(PROBLEM STATEMENT) List every calendar year that appears in the text about Specter, in the order in which the years are mentioned.

(SOURCE TEXT)
────────────────────

His iconoclasm was his brand, from the outset of his career, when he made a name for himself as the young Philadelphia assistant district attorney on the Warren Commission who first postulated that a single bullet hit both President John F. Kennedy and Texas Gov. John Connally.

And he wore his independence as a badge of honor. The pro-choice Republican helped fell Robert Bork’s nomination to the U.S. Supreme Court, and then ensured Clarence Thomas’ ascension by leading what many liberal groups saw as the smearing of Anita Hill, a one-time aide to Thomas who had accused the former head of the Equal Employment Opportunity Commission of sexually harassing her.

Specter was a pro-Israel stalwart who enjoyed his one-on-ones with some of the Middle East’s most bloodstained tyrants.

Running for district attorney in Philadelphia in 1965, he left the Democratic Party, but returned in 2009, frustrated with what he said was the Republican Party’s lurch rightward. Specter the Democrat helped pass President Obama’s health care reforms.

“He would tell me, ‘Every morning I wake up I look in the mirror and I see the toughest guy in politics,’ ” recalled Morton Klein, the president of the Zionist Organization of America who first lobbied and then befriended Specter.

Specter, who represented Pennsylvania in the Senate from 1981 to 2011, was shaped by his childhood as the only Jewish kid in his class in a small Midwestern town, Russell, Kan., said David Brog, a longtime aide to Specter who eventually rose to be his chief of staff.

“He was a tough Jew,” Brog said. Specter’s upbringing – helping out his father, a peddler and scrap metal business owner, when he was barely beyond toddler age – was a factor in his pro-Israel leadership, according to Brog.

“He saw a little of Israel in himself as the only Jew in his class in Russell,” he said.

While his sisters were Orthodox, Specter himself was not outwardly religious, though he had a strong sense of Jewish identity.

Specter was a congressional leader in advancing the cause of Soviet Jews, recalled Mark Levin, who directs NCSJ, the former National Council on Soviet Jewry.

“He had a particular interest in addressing these issues through legal means,” Levin said, particularly by leveraging international human rights laws. Specter would grill his interlocutors from the Soviet Jewry activist movement, asking them to come up with new avenues to leverage the Soviet Union and other European states.

“He wanted to know what more could be done, at the most difficult time when so few people were getting out,” Levin said. “What more could we do, whom do we need to speak to, what do we need to focus on? He was tough but fair.”

────────────────────

(COLLECTED DATA)
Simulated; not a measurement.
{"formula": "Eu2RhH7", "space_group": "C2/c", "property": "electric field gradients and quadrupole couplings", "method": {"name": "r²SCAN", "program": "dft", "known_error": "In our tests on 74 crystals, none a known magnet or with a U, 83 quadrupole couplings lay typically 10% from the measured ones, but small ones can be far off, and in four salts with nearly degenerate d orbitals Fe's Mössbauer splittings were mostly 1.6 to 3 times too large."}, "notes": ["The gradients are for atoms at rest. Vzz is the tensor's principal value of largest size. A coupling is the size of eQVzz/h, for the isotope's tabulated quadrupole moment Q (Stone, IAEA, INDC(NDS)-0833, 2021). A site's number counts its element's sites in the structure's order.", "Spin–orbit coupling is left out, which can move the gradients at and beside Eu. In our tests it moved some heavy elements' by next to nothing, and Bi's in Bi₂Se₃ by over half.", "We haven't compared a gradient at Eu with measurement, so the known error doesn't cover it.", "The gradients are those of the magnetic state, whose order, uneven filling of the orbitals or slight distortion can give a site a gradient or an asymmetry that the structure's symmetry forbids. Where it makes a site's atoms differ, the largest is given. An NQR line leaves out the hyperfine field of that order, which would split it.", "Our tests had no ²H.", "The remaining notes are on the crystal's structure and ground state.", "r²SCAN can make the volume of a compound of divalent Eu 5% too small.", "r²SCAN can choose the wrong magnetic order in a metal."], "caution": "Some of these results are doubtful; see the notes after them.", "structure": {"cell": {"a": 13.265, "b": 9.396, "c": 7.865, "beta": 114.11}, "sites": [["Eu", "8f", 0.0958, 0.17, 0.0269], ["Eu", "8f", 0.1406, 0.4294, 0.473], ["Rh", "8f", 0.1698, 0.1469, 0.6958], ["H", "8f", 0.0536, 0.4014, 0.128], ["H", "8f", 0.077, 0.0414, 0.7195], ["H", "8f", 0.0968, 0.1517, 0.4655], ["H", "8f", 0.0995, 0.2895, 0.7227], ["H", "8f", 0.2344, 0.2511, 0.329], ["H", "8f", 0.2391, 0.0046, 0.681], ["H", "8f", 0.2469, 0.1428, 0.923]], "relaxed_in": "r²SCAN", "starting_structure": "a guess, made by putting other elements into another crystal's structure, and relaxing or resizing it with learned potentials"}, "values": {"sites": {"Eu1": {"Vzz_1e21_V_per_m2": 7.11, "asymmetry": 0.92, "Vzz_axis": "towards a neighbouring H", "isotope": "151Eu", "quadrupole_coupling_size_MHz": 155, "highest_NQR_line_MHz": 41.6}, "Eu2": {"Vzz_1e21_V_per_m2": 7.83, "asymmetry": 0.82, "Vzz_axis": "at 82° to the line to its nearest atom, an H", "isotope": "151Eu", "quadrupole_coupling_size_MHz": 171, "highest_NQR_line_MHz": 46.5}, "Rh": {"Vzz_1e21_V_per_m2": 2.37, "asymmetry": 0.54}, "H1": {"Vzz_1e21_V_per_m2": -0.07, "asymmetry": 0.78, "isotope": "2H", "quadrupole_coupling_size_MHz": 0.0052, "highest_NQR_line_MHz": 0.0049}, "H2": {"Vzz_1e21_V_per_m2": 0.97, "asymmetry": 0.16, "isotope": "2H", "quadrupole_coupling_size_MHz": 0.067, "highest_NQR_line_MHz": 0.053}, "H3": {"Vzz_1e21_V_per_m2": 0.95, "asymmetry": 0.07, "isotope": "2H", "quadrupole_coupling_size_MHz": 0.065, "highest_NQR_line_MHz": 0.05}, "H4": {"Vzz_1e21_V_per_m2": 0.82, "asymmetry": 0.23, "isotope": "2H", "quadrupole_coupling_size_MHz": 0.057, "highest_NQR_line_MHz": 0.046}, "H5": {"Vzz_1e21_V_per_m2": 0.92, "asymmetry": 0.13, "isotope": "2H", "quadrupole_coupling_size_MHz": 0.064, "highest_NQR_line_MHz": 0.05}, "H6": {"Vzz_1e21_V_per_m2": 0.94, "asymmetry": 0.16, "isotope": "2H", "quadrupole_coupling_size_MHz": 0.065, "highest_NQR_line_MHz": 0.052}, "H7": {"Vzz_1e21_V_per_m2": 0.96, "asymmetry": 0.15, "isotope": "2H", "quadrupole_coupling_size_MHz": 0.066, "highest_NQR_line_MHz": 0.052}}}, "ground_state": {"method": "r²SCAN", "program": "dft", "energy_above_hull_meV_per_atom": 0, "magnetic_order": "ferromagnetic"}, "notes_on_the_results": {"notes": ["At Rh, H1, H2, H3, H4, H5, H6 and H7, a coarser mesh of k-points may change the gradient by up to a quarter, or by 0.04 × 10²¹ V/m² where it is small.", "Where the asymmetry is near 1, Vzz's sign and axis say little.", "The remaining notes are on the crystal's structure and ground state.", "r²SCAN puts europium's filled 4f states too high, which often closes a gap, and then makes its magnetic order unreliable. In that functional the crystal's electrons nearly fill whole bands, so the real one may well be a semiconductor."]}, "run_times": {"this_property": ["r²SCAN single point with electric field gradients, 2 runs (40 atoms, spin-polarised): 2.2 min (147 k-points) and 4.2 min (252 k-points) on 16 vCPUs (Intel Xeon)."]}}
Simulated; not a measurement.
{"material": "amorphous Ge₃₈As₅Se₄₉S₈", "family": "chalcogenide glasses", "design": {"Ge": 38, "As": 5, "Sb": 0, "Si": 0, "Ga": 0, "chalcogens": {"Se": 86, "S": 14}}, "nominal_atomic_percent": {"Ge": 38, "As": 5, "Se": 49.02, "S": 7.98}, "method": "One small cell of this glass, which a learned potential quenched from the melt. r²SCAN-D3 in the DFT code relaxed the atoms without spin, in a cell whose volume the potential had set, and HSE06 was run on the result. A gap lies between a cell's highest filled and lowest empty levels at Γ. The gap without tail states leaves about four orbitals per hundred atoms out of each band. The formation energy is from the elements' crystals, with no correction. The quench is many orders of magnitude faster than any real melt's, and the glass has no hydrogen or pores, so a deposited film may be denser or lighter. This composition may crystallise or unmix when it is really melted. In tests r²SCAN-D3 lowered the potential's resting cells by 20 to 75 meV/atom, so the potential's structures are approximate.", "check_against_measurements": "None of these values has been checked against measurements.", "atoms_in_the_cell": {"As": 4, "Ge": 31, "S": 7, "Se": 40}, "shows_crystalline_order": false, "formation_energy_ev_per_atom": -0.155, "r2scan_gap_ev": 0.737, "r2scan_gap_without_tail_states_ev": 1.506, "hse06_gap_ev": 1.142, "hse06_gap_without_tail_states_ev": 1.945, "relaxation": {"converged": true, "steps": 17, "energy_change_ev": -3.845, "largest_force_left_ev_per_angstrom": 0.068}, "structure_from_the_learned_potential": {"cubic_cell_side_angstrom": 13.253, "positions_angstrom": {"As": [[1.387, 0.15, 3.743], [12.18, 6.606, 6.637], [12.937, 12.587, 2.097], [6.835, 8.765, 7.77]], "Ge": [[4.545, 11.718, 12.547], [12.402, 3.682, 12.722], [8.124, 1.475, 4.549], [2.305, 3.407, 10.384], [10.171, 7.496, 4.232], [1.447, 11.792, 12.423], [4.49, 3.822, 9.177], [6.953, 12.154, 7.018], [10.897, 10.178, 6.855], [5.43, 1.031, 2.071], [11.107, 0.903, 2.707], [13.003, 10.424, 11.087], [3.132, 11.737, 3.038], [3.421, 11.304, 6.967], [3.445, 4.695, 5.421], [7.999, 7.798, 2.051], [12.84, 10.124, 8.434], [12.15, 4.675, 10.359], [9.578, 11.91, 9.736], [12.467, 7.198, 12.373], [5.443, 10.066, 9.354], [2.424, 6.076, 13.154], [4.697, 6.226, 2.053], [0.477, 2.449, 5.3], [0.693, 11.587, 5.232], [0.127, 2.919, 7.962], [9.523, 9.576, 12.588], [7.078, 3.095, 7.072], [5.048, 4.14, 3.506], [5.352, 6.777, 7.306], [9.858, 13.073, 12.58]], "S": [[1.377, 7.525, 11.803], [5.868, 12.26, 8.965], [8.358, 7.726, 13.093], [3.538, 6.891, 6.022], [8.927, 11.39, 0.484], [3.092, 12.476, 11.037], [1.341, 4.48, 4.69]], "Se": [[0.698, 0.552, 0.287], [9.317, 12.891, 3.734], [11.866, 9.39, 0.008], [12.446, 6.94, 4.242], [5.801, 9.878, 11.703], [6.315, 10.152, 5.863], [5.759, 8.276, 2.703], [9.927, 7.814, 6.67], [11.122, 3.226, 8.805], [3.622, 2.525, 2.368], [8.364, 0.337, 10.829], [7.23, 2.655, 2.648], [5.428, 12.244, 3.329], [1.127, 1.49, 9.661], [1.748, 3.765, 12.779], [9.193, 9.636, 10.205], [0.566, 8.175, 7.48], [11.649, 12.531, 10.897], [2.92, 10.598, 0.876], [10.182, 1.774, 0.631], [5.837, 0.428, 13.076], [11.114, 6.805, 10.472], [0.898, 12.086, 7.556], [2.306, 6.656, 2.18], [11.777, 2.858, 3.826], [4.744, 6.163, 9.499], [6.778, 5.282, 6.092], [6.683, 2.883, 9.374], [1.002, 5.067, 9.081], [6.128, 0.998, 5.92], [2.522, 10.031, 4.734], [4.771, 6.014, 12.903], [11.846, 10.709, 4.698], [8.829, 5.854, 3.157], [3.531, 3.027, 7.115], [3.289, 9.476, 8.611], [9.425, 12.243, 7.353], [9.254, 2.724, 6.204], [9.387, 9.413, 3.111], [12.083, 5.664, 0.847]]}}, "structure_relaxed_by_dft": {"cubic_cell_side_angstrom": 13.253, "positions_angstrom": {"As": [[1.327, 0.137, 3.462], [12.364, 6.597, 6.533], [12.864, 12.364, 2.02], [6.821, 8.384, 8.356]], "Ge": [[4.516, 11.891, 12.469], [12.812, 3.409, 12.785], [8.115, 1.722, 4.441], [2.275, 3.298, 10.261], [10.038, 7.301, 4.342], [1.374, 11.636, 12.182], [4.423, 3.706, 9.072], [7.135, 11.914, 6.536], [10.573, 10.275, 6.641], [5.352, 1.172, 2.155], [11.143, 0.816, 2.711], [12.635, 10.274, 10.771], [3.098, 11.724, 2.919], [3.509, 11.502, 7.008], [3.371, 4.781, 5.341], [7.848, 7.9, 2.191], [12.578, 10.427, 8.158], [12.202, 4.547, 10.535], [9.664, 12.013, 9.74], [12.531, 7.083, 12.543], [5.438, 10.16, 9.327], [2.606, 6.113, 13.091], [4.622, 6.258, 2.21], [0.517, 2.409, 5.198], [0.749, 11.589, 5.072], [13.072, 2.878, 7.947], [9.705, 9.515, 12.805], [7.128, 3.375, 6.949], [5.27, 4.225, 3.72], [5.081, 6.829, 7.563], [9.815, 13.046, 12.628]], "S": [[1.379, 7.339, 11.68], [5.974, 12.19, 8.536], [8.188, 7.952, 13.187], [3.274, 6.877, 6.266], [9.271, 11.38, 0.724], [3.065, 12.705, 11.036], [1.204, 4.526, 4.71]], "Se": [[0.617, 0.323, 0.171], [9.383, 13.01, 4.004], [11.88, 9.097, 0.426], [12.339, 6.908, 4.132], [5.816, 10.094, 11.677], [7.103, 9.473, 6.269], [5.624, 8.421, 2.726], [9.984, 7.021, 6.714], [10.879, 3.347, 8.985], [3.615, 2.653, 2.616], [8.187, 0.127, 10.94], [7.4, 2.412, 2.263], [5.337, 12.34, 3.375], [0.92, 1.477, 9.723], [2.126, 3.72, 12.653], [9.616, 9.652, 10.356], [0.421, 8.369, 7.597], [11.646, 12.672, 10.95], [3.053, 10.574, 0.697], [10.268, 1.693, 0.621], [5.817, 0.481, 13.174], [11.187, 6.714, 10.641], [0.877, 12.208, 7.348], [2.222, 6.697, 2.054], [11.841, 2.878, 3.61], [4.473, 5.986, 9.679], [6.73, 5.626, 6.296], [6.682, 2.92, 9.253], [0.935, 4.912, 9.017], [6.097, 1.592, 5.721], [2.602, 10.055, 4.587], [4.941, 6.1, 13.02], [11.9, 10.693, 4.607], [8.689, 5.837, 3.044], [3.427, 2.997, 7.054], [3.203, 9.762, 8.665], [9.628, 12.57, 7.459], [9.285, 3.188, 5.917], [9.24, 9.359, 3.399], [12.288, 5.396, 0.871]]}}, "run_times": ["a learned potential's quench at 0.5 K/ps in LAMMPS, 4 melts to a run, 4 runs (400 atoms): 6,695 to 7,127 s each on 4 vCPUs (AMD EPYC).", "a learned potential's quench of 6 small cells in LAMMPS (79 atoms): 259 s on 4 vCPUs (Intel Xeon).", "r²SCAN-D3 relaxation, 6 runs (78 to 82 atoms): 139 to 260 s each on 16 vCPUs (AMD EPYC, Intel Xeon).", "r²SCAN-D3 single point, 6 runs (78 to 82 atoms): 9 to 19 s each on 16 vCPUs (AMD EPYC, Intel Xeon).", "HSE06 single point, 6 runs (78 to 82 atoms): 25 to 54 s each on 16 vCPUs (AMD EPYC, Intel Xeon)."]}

────────────────────

(TASK RESULT) 1965, 2009, 1981, 2011